On the all important software side Apple still holds a critical advantage. The AppStore is superb and might stop people migrating en mass to Android in the short term but it is clear that the competition are pulling ahead at an accelerating pace on all fronts.
Final Cut Pro X
What a horror story. It was an almost unmitigated disaster. Not a single filmmaker I know uses it. There was a mass of returns from ordinary consumers too. It is clear that the focus is on the mass market rather than the creative industries. The two big motivations for me when I switched to a Mac from a PC was video editing and an OS that ‘just worked’. I had to sacrifice my entire games library for this. It was a big decision!!
Final Cut Pro was a fantastic video editing solution for creatives and pros, it is a travesty it was never replaced in the true sense. FCPX is not Final Cut Pro. I explored it extensively upon release and haven’t picked it up since because it simply doesn’t do what I want it do or with as much gusto as the competition. It has more silly fundamental design decisions than the whole of Lion put together – small but critical things that show Apple have lost the plot.
All their eggs in one basket
In my opinion Apple’s recent success is almost entirely down to the iPhone.
The halo effect of iOS has been to boost the number of people moving from Windows to OSX. iPhones are so good they lead to Mac ownership.
iOS also kickstarted the re-development of the iPad after the concept was shelved and that is also a massive sales success. These too tempt customers toward Macs and away from PCs.
Such attention has the iPhone and iPad commanded, Microsoft’s own phone based on Windows 7 has barely got off the ground, coming too late into a fierce Apple / Google storm on the back of very poor predecessors.
The strategy of turning common cell phones into mini-computers has served Apple incredibly well.
But in no way would Macs be as popular as they are now if it wasn’t for that takeover of the mobile market.
This page on the Apple website reveals the entire company’s product range. It basically consists of the iPhone, iPad, Mac, iTunes and some related accessories like Apple TV. That is a pretty small range of products considering the size of Apple’s profits so if one of them dives it will have a massive effect on the company.
Apple need to broaden their approach to the market and diversify into more areas. It’s also incredible that Apple have avoided the same kind of anti-trust lawsuits Microsoft have been bombarded with. Safari has been intimately linked to OSX in much the same way Internet Explorer was the default option for Windows, and yet the authorities have been silent – which shows just how slow on the uptake The Establishment is.

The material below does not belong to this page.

counted, then by HSE06's own states, at +1 and 0, (+1/0) lies 0.30 eV inside the conduction band. The energy of so spread an electron depends on the cell. At its one k-point, the perfect crystal's lowest empty level lies 0.73 eV above the conduction-band bottom, and the electron gains up to 0.18 eV by exchange with itself.", "A shallow level's depth isn't the hybrid's own, since the model takes the mass and permittivity that the study in r²SCAN used."], "on DD-RSH-CAM": ["Our DFT code then relaxed the perfect cell and two of the defect's structures in DD-RSH-CAM, on the same lattice. The perfect cell's atoms hardly moved. The valence-band top is the perfect cell's highest level, moved by DD-RSH-CAM's step from its k-point to the true top, and the gap of 2.4 eV is DD-RSH-CAM's by our DFT code. DD-RSH-CAM's share of exact exchange falls from 100% at short range to 15% at long range, which is the inverse of the crystal's electronic permittivity, and is half way between at 0.3 Å.", "At each structure's end our DFT code searched for a lower electronic state, with the net spin free. The atoms were held in that search, so it can miss a state that is lower only once they have moved. For the states that count it found none more than 0.03 eV lower.", "With r²SCAN, VASP also relaxed the states that are stable or nearly so in a larger supercell, of 144 atoms whose images lie 12.7 Å apart, and corrected them likewise. That changed their energies by −0.02 eV at +1. DD-RSH-CAM wasn't run in that cell, and its energies at those charges are given the same changes. Any other charge takes the change of the nearest one that was repeated.", "As the Fermi level rises through the gap, the defect's charge goes from +1 to 0. (+1/0) is shallow: no deeper state of its electron was found, and a hydrogen-like model with a calculated band mass of 0.29 free-electron masses binds it by roughly 0.041 eV. No negative state was found to be stable in the gap.", "Counting from the valence-band top, the study from r²SCAN's energies, in HSE06's gap of 2.2 eV, has (+1/0) shallow, about 0.041 eV from the conduction-band bottom by a hydrogen-like model.", "At a charge of +1, it has 4 C at 2.05 Å, where Si had 4 C at 1.89 Å.", "In DD-RSH-CAM some of the charge is in a band at a charge of 0, so that state is left out.", "The defect's own relaxation in DD-RSH-CAM gained 0.00 eV at +1.", "These further numbers aren't settled. A state at a charge of 0 isn't counted, since some of the charge is in a band. If it is counted, then by DD-RSH-CAM's own states, at +1 and 0, (+1/0) lies 0.16 eV inside the conduction band. The energy of so spread an electron depends on the cell. At its one k-point, the perfect crystal's lowest empty level lies 0.74 eV above the conduction-band bottom, and the electron gains up to 0.31 eV by exchange with itself.", "A shallow level's depth isn't the hybrid's own, since the model takes the mass and permittivity that the study in r²SCAN used."]}, "run_times": ["HSE06 single point, with a search for lower states, in our DFT code (72 atoms): 85 s on 8 vCPUs (AMD EPYC).", "HSE06 relaxation, with a search for lower states, in our DFT code (72 atoms): 34 s on 8 vCPUs (AMD EPYC).", "HSE06 band edges of the host in our DFT code (2 atoms): 5 s on 16 vCPUs (AMD EPYC).", "HSE06 relaxation, with a search for lower states, in our DFT code, 2 runs (72 atoms): 14 to 18 s each on one H200.", "DD-RSH-CAM single point, with a search for lower states, in our DFT code (72 atoms): 107 s on 8 vCPUs (AMD EPYC).", "DD-RSH-CAM relaxation, with a search for lower states, in our DFT code (72 atoms): 48 s on 8 vCPUs (AMD EPYC).", "DD-RSH-CAM band edges of the host in our DFT code (2 atoms): 7 s on 16 vCPUs (AMD EPYC).", "DD-RSH-CAM relaxation, with a search for lower states, in our DFT code, 2 runs (72 atoms): 16 to 31 s each on one H200.", "HSE06 single point of a reference in our DFT code, 2 runs (2 atoms): 7 to 23 s each on 8 vCPUs (AMD EPYC).", "r²SCAN single point, with a search for lower states, in our DFT code, 2 runs (72 atoms): 30 to 36 s each on 8 vCPUs (AMD EPYC, Intel Xeon).", "r²SCAN single point of a reference in our DFT code, 2 runs (2 atoms): 2 to 5 s each on 8 vCPUs (AMD EPYC)."]}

Now Apple have become The Establishment, I wish them the best of luck.
I still love Apple
Apple have some wonderful engineers, designers, a great visionary at the helm – or possibly standing back due to health reasons. That much alone could have a lot to do with the glitches in Lion. Jobs at 100% would have used Lion extensively and corrected much of it thanks to the hands on nature of his direction and the degree of influence he enjoys over products.
No need to panic yet – but Lion and FCPX have been rather worrying.